The changing student demographics and accompanying changes in expectation from higher education come with no “gentle rapping.”  Rather a thunderous pounding that is wished away by many institutions as they long for what used to be.  Leadership grapples with a reality of attempting to populate campuses with students who no longer exist, for fields bone-dry in employment potential.  Faculty, staff, and administrator paychecks are painfully borne on the backs of students with federally insured loans.

These circumstances are good for universities and lenders for a season: But, bad for students and taxpayers for a lifetime.  Student loans account for 37% of total U.S. government assets.

Forty percent of student borrowers are behind schedule in repayment.  Only two of three borrowers make good on their promissory notes.  Too many just quit paying.  Degrees seem to have little income-producing utility.  I am not talking about the rigorous and intellectually challenging liberal arts diploma.  Programs that certify attendance in fields where employment is a mirage are too numerous.  The Daily Beast dispassionately identifies 20 such degrees.  For example, journalism is number one, down 4,500 positions by 2018, a 6.5 % drop, with 78,000 degrees awarded in the last year of counting.

University leaders would do well to recognize peddling educational opportunity with low value to students is unsustainable.  It is chicanery.

Student demographics, and expectations, are changing rapidly.  Universities are tending to hold on to what was.

According to the College Board, qualified high school graduates are diminishing in number, and the trend will continue until 2027-2028 and beyond.  College readiness, especially among the poor, who could change their trajectory of life with an effective education in a field where jobs are available, is flat at 11%.  The herculean effort to encourage Common Core, completely or partially, is not meeting expectations.  Forty-four of fifty states participate.  Due to political pressure, some states like New York, are getting cold feet.

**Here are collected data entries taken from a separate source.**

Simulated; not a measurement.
{"formula": "Ba3Ga2Pb2", "space_group": "Immm", "property": "relaxed structure and formation energy", "method": {"name": "r²SCAN", "program": "our DFT code", "known_error": "On alloys and other crystals with few anions or none in our tests, it missed measured formation enthalpies by 0.05 eV per atom and volumes by 1.5% on average. Its competing phases and elements may have used any of our builds. Put on one zero, their energies agreed within 0.13 meV per atom in nine of ten, but about one magnetic run in fifty ended in another state."}, "notes": ["A learned potential took the relaxation's first steps, and DFT finished it. No distortion of lower symmetry was looked for, except any that an order of spins or orbitals brings, so the crystal may be unstable against one.", "The values with spin–orbit coupling rest on a further run, with no atom moved. All the others leave it out. In our tests on six compounds, our DFT code and VASP differed by 0.01 eV per atom on average in the coupling's effect on the formation energy.", "The hull is built from a list of measured and predicted phases of these elements, in the same method. Most of those were relaxed by a learned potential and then loosely by DFT, which in a few left the potential's cell as it was.", "Without spin–orbit coupling, which lowers free atoms of Tl, Pb, Bi and Po, the cohesive energy is too high.", "The states at the Fermi level are averaged over about 0.1 eV.", "A label such as Ba1 counts that element's sites, in the structure's order.", "The formation energy is relative to bcc Ba, α-Ga and fcc Pb.", "Our list of phases has no other structure of this formula, so none was compared."], "values": {"formation_energy_eV_per_atom": -0.689, "energy_above_hull_meV_per_atom": 11, "cohesive_energy_eV_per_atom": 3.18, "band_gap_eV": 0.0, "states_at_fermi_level_per_eV_per_atom": 0.32, "unenhanced_sommerfeld_coefficient_mJ_per_K2_per_mol_of_atoms": 0.76, "density_g_per_cm3": 6.34, "volume_Å3_per_atom": 36.15, "magnetic_order": "none", "formation_energy_with_spin_orbit_eV_per_atom": -0.703, "band_gap_with_spin_orbit_eV": 0.0, "states_at_fermi_level_with_spin_orbit_per_eV_per_atom": 0.33, "dimensions_of_bonding": 3, "is_polar": false, "nearest_neighbours_Å": {"Ga–Ga": 2.43, "Ga–Pb": 2.84, "Ba–Ga": 3.6}, "neighbours": {"Ba1": "8 Ga at 3.72 Å, 4 Pb at 3.86 Å and 4 Ba at 4.36 Å", "Ba2": "2 Ga at 3.60 Å, 5 Pb (4 at 3.62 and 1 at 3.79 Å) and 8 Ba (2 at 4.36, 4 at 4.58 and 2 at 4.68 Å)", "Ga": "1 Ga at 2.43 Å, 2 Pb at 2.84 Å and 6 Ba (2 at 3.60 and 4 at 3.72 Å)", "Pb": "2 Ga at 2.84 Å (111° apart) and 7 Ba (4 at 3.62, 1 at 3.79 and 2 at 3.86 Å)"}, "lowest_mixture_of_other_formulas": [{"formula": "BaPb", "space_group": "Cmcm", "share_of_atoms": 0.571, "formation_energy_eV_per_atom": -0.792, "structure_is_from": "the Materials Project"}, {"formula": "BaGa2", "space_group": "P6/mmm", "share_of_atoms": 0.429, "formation_energy_eV_per_atom": -0.577, "structure_is_from": "the Materials Project"}], "energy_above_that_mixture_meV_per_atom": 11}, "structure": {"cell": {"a": 4.681, "b": 5.247, "c": 20.607}, "sites": [["Ba", "2a", 0, 0, 0], ["Ba", "4j", 0.5, 0, 0.1788], ["Ga", "4i", 0, 0, 0.441], ["Pb", "4j", 0.5, 0, 0.3629]], "relaxed_in": "r²SCAN", "before_relaxation": {"source": "a calculated one from the Open Quantum Materials Database", "space_group": "Immm", "cell": {"a": 4.721, "b": 5.248, "c": 20.808}, "sites": [["Ba", "2a", 0, 0, 0], ["Ba", "4j", 0.5, 0, 0.1794], ["Ga", "4i", 0, 0, 0.4405], ["Pb", "4j", 0.5, 0, 0.3619]]}}, "notes_on_the_results": {"notes": ["The relaxed crystal is itself among the listed phases, one from OQMD.", "No moments survive from a start with parallel spins."]}, "run_times": {"relaxation_and_ground_state": ["The learned potential PET-MAD, first guess at the structure, which DFT may not use (7 atoms): 14 s on 4 vCPUs (AMD EPYC).", "Our DFT code, r²SCAN single point, 3 runs (7 atoms): from 9 s (128 k-points, light settings) to 15 s (128 k-points, spin-polarised, light settings) on 4 vCPUs (Intel Xeon), summing to 38 s.", "Our DFT code, r²SCAN relaxation, 2 runs (7 atoms): 9 s (160 k-points, 6 steps) and 12 s (392 k-points, 4 steps) on 16 vCPUs (Intel Xeon).", "Our DFT code, r²SCAN single point with band energies (7 atoms, 240 k-points, bands at 157 k-points): 10 s on 16 vCPUs (Intel Xeon).", "Our DFT code, r²SCAN single point with density of states (7 atoms, 72 k-points, 576-point k-mesh for the density of states): 26 s on 4 vCPUs (Intel Xeon).", "Our DFT code, r²SCAN+SOC single point with density of states (7 atoms, 72 k-points, 576-point k-mesh for the density of states): 10 s on 16 vCPUs (AMD EPYC).", "Together these used 16 vCPU-minutes."]}}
at 1.54 Å (of which 3 C are now 1.93 to 2.03 Å away), and lies 0.4 Å off the site. At a charge of 0, with one unpaired electron and 64% of the atoms' spin on three C, it has 1 C at 1.32 Å, where C had 4 C at 1.54 Å (of which 3 C are now 2.00 to 2.02 Å away), and lies 0.4 Å off the site. At a charge of −1, with two unpaired electrons and 59% of the atoms' spin on three C, it has 1 C at 1.30 Å, where C had 4 C at 1.54 Å (of which 3 C are now 2.01 Å away), and lies 0.5 Å off the site. At a charge of −2, with one unpaired electron and 40% of the atoms' spin on one C, it has 1 C at 1.28 Å, where C had 4 C at 1.54 Å (of which 3 C are now 1.96 to 2.08 Å away), and lies 0.5 Å off the site.", "The defect's own relaxation in DD-RSH-CAM gained 0.11 eV at +3, 0.04 eV at +2, 0.23 eV at +1, 0.05 eV at 0, 0.07 eV at −1, 0.05 eV at −2 and 0.05 eV at −3.", "At a charge of −1 the defect can capture a hole from the valence-band top, which frees 3.65 eV. The atoms then move, by 0.4 amu^½ Å in mass-weighted distance, and give 0.07 eV to phonons, so the emission peaks at 3.59 eV. They relax too little within the cell for the phonons' energy to be told from noise, but by a classical estimate the band is 0.14 eV wide at half its height at 300 K. As it came, that energy is 134 meV, for a Huang–Rhys factor of 0.5, which is only for information. The two states' parabolas cross 48.6 eV up, which is the classical barrier to capture without light. Any error in DD-RSH-CAM's gap passes into these energies. With so little relaxation the barrier can't be told from noise either. This hybrid's light, as it's calculated here, wasn't checked against measurement.", "That near the conduction-band bottom, and at so high a charge, (−1/−2) may not lie in the gap at all, given the error of the correction for the cell's size."]}, "run_times": ["HSE06 single point, with a search for lower states, in our DFT code (128 atoms): 220 s on 8 vCPUs (AMD EPYC).", "HSE06 relaxation, with a search for lower states, in our DFT code, 2 runs (128 atoms): 91 to 573 s each on 8 vCPUs (AMD EPYC).", "HSE06 band edges of the host in our DFT code (2 atoms): 6 s on 16 vCPUs (AMD EPYC).", "HSE06 relaxation, with a search for lower states, in our DFT code, 8 runs (128 atoms): 13 to 43 s each on one H200.", "DD-RSH-CAM single point, with a search for lower states, in our DFT code (128 atoms): 334 s on 8 vCPUs (AMD EPYC).", "DD-RSH-CAM relaxation, with a search for lower states, in our DFT code, 2 runs (128 atoms): 137 to 812 s each on 8 vCPUs (AMD EPYC).", "DD-RSH-CAM band edges of the host in our DFT code (2 atoms): 8 s on 16 vCPUs (AMD EPYC).", "DD-RSH-CAM relaxation, with a search for lower states, in our DFT code, 8 runs (128 atoms): 22 to 49 s each on one H200.", "HSE06 single point, with a search for lower states, in our DFT code (128 atoms): 11 s on one H200.", "DD-RSH-CAM single point, with a search for lower states, in our DFT code (128 atoms): 16 s on one H200.", "HSE06 single point of a reference in our DFT code, 2 runs (2 to 4 atoms): 5 to 24 s each on 8 vCPUs (AMD EPYC).", "r²SCAN single point, with a search for lower states, in our DFT code, 6 runs (128 atoms): 47 to 301 s each on 8 vCPUs (AMD EPYC, Intel Xeon).", "r²SCAN single point of a reference in our DFT code, 2 runs (2 to 4 atoms): 4 to 5 s each on 8 vCPUs (AMD EPYC).", "G₀W₀ of the host in our DFT code (2 atoms): 13 s on 16 vCPUs (Intel Xeon).", "G₀W₀ of a doped supercell in our DFT code (128 atoms): 80 s on 16 vCPUs (AMD EPYC)."]}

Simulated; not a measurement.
{"title": "Selective deposition: Ru(tmm)(CO)₃ [tricarbonyl(trimethylenemethane)ruthenium] on a layer of the inhibitor BuPO₃H₂ [butylphosphonic acid] on bare C54-TiSi₂(001)", "layer": {"each_molecule_binds_by": "BuPO₃H₂ → PC₄H₁₀O₃* + H*", "molecules_in_the_full_cell": 6, "molecules_per_nm2": 3.8, "note": "The layer is taken as given here, whether or not it would form and last at a process's temperature."}, "notation": "A star marks what is bound to the surface, and an inhibitor's group is written as its formula in square brackets.", "series": [{"series": "Selective deposition: Ru(tmm)(CO)₃ [tricarbonyl(trimethylenemethane)ruthenium] on a layer of BuPO₃H₂ [butylphosphonic acid] on each surface", "what_changes": "the surface"}, {"series": "Selective deposition: each precursor on a layer of BuPO₃H₂ [butylphosphonic acid] on bare C54-TiSi₂(001)", "what_changes": "the precursor"}, {"series": "Selective deposition: Ru(tmm)(CO)₃ [tricarbonyl(trimethylenemethane)ruthenium] on a layer of each inhibitor on bare C54-TiSi₂(001)", "what_changes": "the inhibitor"}], "method": {"slab": "The slab was cut from the bulk crystal, with 4 atomic layers. The lowest 2 are held at the bulk's places. Learned potentials proposed the layer's packing. For this record DFT relaxed all but the 48 held atoms of the slab's 210 (Ti₃₂Si₆₄P₆C₂₄H₆₆O₁₈), in a periodic cell of 12.55 by 12.62 Å at 98° (1.57 nm²) that is 30 Å high. Those atoms and that height are the full layer's.", "dft": "Plane-wave PAW DFT, with a cutoff of 540 eV (around which the plane waves fade out), a 2×2 mesh of k-points shifted from Γ by 0.5 and 0.5 of a step, Gaussian smearing of 0.2 eV and a dipole correction. Each gas is one molecule in a box, at the same cutoff. Structures were converged on r²SCAN+rVV10's own forces, to 0.05 eV/Å, or at worst 0.1, unless a doubt says otherwise, by our optimiser, in which a learned potential only chooses the next point. Each energy is then a single point with a search for lower electronic states, magnetic ones included. The values in optB88-vdW and rev-vdW-DF2 are such single points on r²SCAN+rVV10's structures, and not those methods' own minima or saddles.", "search": "The structures were proposed by the potential PET-MAD (PET-MAD-S 1.6, learned from r²SCAN without spin), with D3(BJ) added. For binding, the whole precursor was dropped on the layer from up to 26 starts, and the lowest were briefly annealed with the layer. A reaction's own start counts as bound too, unless the potential's way in to it has a hump that would hinder it. A lower start behind such a hump is noted, or listed as a reaction if it binds by over 1.8 eV. Each search's energies count from the lowest, in DFT, of a few forms of the layer alone, among them any lower one that it had itself made. These reactions were searched, unless a note says otherwise: the sort that is fastest on the clean face and up to two others, at the roomiest places that the layer leaves, and the likeliest of a few sorts of attack on the inhibitor. For each, the precursor was lowered into the layer from up to 26 starts, held with its bonds half made, and annealed. The lowest structures were climbed to saddles, or scanned along those bonds. Where the top was low, the precursor was also drawn back out by stages, to look for a higher point on its way in. DFT then converged the best path's top and its products, but didn't follow the path between them. A saddle has a negative curvature in DFT along the reacting bonds, and may have soft unstable motions besides. Where none was reached, the top is a structure that springs held, without the springs' energy, which can lie above or below the true saddle. Where the way in has a top too, the values are for the one whose free energy at 500 K is estimated to be higher, and each rate takes whichever is higher by its own method and temperature. A second learned potential also annealed some of the best structures, and its structure is used where DFT found that clearly lower. A lower pose or path, or another reaction altogether, may exist.", "states": "All of these are r²SCAN+rVV10's, unless a key names another method. An atom's number is its place in the cell, and a bonded neighbour is any atom within about 1.3 times the sum of the covalent radii, which at a saddle can be a mere contact. Energies count from the surface before the step, with any arriving gas far away. Atoms' moments are Hirshfeld's. The dipole is the whole cell's, and is positive where its positive end is on top. The room above a site is the mean distance to the inhibitors' nearest heavy atom from points 1.5, 3 and 4.5 Å above it, each counted up to 6 Å. Positions are those of the precursor and the atoms that hold it, with the vacuum along +z.", "rates": "Rates are by transition-state theory, from each named method's energies on r²SCAN+rVV10's structures, with a value for each temperature. The spread is the range of the methods' logarithms. rev-vdW-DF2 and optB88-vdW are close kin, so their agreement shows little. Gases are ideal, with their translation, rigid rotation, symmetry number and spin. Estimated vibrations come from a rule of ours, which turns a gas's rigid motions into soft vibrations and is fitted to calculated ones, so their prefactors are only typical ones. On 919 calculated states, most of them outside that fit, it misses the free energy's thermal part by 12% on average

Some argue that standards are not the problem, but that students expect an easy ride in college.  They are paying for it after all, and are chagrined to find out there are no free lunches.  I know this is not always the case from firsthand experience.  However, there is an element of truth in the assessment.

Students interested in saving money attend community college.  In too many universities, these students receive second-class citizen treatment.  Faculty should demand legitimate entrance requirements for all, before demeaning the “openness” of community college admissions.

Average family income is on the decline, while college costs are skyrocketing.  The actions that are required to reduce costs all require a leaving behind of the status quo.  Compounding the pain, state supported need-based grants are relatively flat: In Illinois seemingly shackled by self-serving statehouse sponges.

College students are no longer all white, all male, 18 years old, and from upper middle class families.  Female enrollments are up in all age classifications, but especially in nontraditional age groups, including moms, women in the workplace, and single parents.  Increasing enrollment of nontraditional students will continue.  Older men are going to college too.  Universities work diligently to make nontraditional students feel welcome with mixed results.

“This is not your father’s 0ldsmobile,” yet sometimes it seems we treat the college experience as if it were. Twenty-nine percent of undergraduates are traditional students according to the WSJ.  Only 5.8% of all students fit the “traditional” mold.

Selling the need for degrees to this emerging demographic causes too many to expect too much, for too little.  I wish there was more distinction between acquiring an education and digging a ditch, but there is not.  Both demand diligence, effort, and patience.  In addition, sweat.  Students see pomp and circumstance when visiting campus, rather than persistence and commitment, the stuff of learning.

Distance education is filling the gap for many.  Some established universities are using new ways of reaching students and holding on to quality.  The University of Maryland – University College has 90,000 students enrolled online.  It ranks number seven among distance education providers for nontraditional students according to Best College Reviews.   

Organizations resist change, smitten with Poe’s “sorrow for the lost Lenore.” Competing for students in new demographic buckets meets resistance of every kind imaginable.  Calcification of approaches with a “longed for” mid twentieth century model is untenable.

Lenore is dead.

That rapping is actually a persistent pounding muted by nostalgia.